§ **Your assignment**
List all the companies named in the excerpt on AI and the stock market below.

§ **Excerpt to read**
__________
These societal amendments are the basis of our culture’s persistent deflationary productivity increase. There’s no stopping it (aside from nuclear war, massive solar ejection, or an asteroid named Melancholia). And if you follow the stock market like I do, you are aware that the last month has seen a concerted new interest in AI, artificial intelligence. If you are paying attention, we are on the cusp of another revolution, of an extraordinary digital world utterly indifferent to our personal reservations, if any, to the changes we are about to witness. No one can foresee the full extent of what is about to happen, in part because our inventor class doesn’t have a handle, yet, on what is within the realm of possibility. Microsoft and chip maker Nvidia have led a market frenzy in AI related stocks, and, while the sky is the limit, experts warn of fluff. C3.ai was up 33% in one day – Friday. Ever hear of it? I didn’t think so. There is a just-below-the-surface excitement, invisible to the unsuspecting public, that the world is going to experience another mind-blowing evolution on a par with, or greater than, what the internet wrought.
__________
§ **Available data**

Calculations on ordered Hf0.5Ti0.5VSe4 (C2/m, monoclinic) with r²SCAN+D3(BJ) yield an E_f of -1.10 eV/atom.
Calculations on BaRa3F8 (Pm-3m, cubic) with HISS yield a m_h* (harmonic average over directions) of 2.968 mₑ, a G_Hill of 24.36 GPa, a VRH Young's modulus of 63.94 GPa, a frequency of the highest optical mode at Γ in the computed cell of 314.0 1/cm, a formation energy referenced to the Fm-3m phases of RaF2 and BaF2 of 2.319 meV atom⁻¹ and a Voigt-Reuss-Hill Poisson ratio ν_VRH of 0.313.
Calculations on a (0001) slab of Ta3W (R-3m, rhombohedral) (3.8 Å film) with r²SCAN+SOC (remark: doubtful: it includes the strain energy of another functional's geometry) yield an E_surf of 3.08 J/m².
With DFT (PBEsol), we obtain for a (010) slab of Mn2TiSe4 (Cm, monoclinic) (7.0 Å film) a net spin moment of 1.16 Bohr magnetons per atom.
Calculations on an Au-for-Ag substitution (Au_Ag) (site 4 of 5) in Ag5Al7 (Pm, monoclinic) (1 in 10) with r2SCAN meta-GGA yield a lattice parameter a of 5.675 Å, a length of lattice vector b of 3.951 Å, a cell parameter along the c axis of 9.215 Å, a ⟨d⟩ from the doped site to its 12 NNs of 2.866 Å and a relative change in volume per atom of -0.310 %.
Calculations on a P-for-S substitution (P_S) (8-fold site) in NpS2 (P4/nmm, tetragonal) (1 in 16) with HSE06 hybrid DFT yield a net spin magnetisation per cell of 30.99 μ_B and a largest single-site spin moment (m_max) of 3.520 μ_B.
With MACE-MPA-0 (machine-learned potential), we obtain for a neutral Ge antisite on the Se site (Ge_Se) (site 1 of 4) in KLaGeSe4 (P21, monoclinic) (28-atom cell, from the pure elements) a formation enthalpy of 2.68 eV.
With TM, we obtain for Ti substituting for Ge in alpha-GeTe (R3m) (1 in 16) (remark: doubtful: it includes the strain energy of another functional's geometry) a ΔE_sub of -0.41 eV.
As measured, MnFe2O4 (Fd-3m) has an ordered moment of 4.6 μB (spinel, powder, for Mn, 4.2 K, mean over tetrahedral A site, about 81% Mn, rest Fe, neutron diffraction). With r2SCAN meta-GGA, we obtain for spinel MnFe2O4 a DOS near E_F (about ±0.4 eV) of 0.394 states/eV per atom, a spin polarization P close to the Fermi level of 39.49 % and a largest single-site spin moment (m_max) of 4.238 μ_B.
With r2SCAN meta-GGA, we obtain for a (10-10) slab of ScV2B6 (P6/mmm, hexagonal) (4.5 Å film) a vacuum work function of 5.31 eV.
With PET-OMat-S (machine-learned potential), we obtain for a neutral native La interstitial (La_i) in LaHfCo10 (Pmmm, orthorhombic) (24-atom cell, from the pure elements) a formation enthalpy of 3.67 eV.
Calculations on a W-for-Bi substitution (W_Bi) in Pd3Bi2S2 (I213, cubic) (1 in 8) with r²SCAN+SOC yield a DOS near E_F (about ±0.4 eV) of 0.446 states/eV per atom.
__________
§ **Exercise solution**
Microsoft, Nvidia and C3.ai